▶ _Questions to answer_:
A. Using the article on Texas open records, give short answers to these:
(i) On which university's campus is the Presidential Library to which Bush's Capitol staff carted the archives?
(ii) Which Houston firm was Terri Lacy with?
(iii) Who is cataloging the documents since their return to Austin?
B. In one to three sentences, explain why, according to the article on Texas open records, state archivists objected to the transfer of the younger Bush's papers.

═══ Supplied passage ═══

The Austin Chronicle

https://www.austinchronicle.com/news/2003-11-07/closing-open-records/

Closing Open Records

What George Bush and Rick Perry don't want you to know

By Lucius Lomax, November 7, 2003, News

One of the many issues on which President George W. Bush and Gov. Rick Perry see eye to eye is open records. Both men seem to have a gut instinct against public disclosure of the operations of government. And if they succeed in their ongoing attempts to restrict access to public records in Texas, they will have undermined a law that, 30 years after its enactment, advocates often describe as one of the best open records laws in the U.S.

The last time Bush and Perry hooked up in an attempt to defeat the Texas Public Information Act was two years ago, when the new governor tried to help the new president keep his state papers out of the hands of journalists and scholars. Now the two leaders are at it again, threatening to create an important exception to disclosure of the same Bush records and thereby restricting the public's right to know.

George W. Bush suffered few setbacks during his time as a public official in Texas, but the defeat of his original plans for his state papers was total. During the chaotic period following the disputed 2000 presidential election, Bush's Capitol staff loaded up a couple of trucks and carted his administration's archives to his father's Presidential Library, and nominally federal jurisdiction, on the campus of Texas A&M. The younger Bush may or may not have had legal authority to attempt the transfer, but the consensus view of the library officials is that he did not. In particular, state archivists began to howl, politely but firmly insisting that the papers are state property and needed to be cataloged before they went anywhere (see W's Paper Chase, Sept. 28, 2001).

The initial Bush response was to stonewall. "We have serious problems with any movement of papers out of the Library in College Station," the president's private attorney, Terri Lacy of the Houston firm Andrews & Kurth, wrote to state officials when the fur first began to fly. Lacy's strategy was to treat the papers' presence at A&M as a done deal, and she was assisted in this effort by Bush's successor, Rick Perry, who at one point even suggested that the open records law, which covers all state documents, need not be strictly enforced in the case of Gov. Bush's papers. (See The Texas Public Information Act)

In the end, the state -- or at least that part of it not resident in the Governor's Mansion -- prevailed, and the documents were returned to Austin, where they are being cataloged by state archivists. That meant that for a time at least, the Texas Public Information Act -- stronger and more reliable than the federal equivalent in effect at the Bush Presidential Library at A&M -- was in full force, requiring timely disclosure of the archives' contents in response to open records requests. The president lost by a knockout.

═══ Dataset extract ═══

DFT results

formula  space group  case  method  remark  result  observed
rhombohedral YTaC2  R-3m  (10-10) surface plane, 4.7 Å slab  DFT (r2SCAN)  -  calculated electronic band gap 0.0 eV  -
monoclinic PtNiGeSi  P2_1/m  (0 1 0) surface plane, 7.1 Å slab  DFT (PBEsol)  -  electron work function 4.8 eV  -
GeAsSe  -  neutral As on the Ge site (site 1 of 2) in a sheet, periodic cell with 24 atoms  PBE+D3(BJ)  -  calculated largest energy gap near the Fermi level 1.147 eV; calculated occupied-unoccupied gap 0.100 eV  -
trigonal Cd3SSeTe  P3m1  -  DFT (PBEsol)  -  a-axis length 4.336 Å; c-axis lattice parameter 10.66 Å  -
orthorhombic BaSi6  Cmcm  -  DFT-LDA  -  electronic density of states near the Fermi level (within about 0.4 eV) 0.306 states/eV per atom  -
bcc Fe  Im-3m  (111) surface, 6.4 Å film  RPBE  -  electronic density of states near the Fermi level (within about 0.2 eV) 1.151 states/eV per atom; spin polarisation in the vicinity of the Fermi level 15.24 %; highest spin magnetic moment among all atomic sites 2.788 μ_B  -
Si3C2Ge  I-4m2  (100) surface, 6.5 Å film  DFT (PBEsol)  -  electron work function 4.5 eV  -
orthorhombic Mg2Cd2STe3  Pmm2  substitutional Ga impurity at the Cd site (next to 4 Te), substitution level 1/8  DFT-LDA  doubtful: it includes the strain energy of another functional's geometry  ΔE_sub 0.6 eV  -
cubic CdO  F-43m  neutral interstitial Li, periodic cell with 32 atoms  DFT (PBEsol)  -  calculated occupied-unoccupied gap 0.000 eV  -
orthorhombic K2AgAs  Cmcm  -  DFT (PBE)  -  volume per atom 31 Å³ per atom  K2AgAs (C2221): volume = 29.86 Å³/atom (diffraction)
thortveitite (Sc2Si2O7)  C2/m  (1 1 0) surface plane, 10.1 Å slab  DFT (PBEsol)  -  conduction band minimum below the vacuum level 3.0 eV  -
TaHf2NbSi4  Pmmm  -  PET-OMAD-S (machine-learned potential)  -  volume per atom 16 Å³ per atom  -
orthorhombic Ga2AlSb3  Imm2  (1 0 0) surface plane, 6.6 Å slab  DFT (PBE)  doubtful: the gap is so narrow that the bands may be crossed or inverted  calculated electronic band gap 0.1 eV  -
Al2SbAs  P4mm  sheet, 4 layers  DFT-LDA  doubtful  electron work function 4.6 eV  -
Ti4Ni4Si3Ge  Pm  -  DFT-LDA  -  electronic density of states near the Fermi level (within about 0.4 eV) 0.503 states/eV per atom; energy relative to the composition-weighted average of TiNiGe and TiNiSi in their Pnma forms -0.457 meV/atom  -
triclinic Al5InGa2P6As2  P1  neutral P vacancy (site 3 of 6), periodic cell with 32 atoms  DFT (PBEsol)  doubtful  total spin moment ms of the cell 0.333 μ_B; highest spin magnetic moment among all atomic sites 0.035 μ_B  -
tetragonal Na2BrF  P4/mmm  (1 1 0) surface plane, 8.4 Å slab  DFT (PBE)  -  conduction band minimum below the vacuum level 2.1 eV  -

═══
═══ Dataset extract ═══

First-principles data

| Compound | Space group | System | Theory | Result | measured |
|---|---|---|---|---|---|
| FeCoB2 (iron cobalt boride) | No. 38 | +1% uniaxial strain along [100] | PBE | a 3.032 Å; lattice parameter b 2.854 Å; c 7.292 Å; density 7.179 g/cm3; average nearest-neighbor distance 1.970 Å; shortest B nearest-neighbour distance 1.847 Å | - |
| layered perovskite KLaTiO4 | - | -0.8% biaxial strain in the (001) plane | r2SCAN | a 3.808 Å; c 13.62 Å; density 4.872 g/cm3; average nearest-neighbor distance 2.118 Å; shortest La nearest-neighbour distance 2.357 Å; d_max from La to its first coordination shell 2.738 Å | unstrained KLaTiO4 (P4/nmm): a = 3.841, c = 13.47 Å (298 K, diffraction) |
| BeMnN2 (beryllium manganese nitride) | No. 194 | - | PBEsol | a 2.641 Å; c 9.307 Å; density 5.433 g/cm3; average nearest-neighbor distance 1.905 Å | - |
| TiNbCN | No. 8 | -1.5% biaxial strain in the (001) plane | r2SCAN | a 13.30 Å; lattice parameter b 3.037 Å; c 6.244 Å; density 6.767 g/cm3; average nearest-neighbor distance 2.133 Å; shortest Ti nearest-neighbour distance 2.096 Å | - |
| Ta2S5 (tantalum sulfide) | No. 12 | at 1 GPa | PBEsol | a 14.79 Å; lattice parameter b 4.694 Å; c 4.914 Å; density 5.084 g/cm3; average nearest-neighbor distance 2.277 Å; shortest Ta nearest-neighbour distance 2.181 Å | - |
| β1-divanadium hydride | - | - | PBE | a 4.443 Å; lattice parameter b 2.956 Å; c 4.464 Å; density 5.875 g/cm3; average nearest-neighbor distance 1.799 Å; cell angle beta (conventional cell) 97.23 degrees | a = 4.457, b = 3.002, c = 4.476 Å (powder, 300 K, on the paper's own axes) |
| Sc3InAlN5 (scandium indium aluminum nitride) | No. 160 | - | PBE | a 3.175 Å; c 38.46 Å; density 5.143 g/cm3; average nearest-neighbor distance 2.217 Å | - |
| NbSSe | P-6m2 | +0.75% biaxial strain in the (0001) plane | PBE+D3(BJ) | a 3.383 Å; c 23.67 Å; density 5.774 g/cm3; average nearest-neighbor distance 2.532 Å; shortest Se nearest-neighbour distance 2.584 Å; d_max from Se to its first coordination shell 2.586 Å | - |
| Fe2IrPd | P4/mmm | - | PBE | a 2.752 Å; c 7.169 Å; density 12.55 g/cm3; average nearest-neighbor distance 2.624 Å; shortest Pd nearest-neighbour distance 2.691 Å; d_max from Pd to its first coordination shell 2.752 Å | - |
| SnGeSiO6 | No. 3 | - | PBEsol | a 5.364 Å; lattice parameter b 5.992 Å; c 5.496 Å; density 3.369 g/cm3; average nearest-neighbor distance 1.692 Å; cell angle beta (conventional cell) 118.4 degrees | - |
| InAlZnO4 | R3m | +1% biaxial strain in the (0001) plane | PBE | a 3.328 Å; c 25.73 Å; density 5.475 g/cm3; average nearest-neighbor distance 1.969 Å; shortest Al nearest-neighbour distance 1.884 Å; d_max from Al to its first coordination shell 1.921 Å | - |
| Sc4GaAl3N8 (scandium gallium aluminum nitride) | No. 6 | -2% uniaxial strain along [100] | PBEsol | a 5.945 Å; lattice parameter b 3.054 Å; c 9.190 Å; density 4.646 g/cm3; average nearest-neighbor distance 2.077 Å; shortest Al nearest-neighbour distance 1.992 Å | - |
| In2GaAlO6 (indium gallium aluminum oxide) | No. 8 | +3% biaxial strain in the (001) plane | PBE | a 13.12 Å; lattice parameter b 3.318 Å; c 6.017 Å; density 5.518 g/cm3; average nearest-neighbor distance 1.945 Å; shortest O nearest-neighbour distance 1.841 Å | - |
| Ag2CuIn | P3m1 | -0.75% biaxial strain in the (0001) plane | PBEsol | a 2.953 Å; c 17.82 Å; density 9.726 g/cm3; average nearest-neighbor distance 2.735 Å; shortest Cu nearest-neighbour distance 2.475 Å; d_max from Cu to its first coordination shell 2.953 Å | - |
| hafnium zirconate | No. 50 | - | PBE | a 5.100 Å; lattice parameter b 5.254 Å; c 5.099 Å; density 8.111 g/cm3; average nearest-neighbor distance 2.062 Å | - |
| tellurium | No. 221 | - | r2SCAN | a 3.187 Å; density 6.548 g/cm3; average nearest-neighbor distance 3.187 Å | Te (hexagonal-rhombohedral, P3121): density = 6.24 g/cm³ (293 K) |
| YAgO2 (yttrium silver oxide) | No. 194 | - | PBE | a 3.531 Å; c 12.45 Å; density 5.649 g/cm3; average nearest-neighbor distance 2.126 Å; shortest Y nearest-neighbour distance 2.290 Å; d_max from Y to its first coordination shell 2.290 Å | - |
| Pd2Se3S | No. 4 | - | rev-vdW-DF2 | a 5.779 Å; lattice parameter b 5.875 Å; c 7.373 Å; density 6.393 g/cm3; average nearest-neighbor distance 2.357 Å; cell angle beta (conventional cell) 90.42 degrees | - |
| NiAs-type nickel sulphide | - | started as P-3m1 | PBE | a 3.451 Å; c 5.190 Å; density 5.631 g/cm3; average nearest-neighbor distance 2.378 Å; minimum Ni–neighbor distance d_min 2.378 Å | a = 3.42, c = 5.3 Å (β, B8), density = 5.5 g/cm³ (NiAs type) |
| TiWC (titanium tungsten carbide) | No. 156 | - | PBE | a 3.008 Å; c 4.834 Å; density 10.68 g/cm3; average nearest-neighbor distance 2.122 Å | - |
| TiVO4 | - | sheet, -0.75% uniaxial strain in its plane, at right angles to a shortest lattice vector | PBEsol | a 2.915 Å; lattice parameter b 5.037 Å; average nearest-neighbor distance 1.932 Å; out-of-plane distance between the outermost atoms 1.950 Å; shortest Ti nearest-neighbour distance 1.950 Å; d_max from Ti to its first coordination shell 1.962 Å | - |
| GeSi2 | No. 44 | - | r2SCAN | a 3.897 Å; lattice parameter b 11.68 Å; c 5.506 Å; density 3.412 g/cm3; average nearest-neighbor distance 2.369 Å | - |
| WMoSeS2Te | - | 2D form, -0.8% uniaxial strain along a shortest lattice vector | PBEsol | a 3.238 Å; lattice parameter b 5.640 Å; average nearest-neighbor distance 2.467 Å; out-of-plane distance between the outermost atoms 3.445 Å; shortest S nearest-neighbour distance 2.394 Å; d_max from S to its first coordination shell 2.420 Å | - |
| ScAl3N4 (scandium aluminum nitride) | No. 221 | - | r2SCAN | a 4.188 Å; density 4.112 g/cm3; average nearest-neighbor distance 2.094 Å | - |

═══

▶ _Answers for each item_:
A.
(i) Texas A&M
(ii) Andrews & Kurth
(iii) State archivists

B. The archivists insisted that the papers are state property and needed to be cataloged before they went anywhere.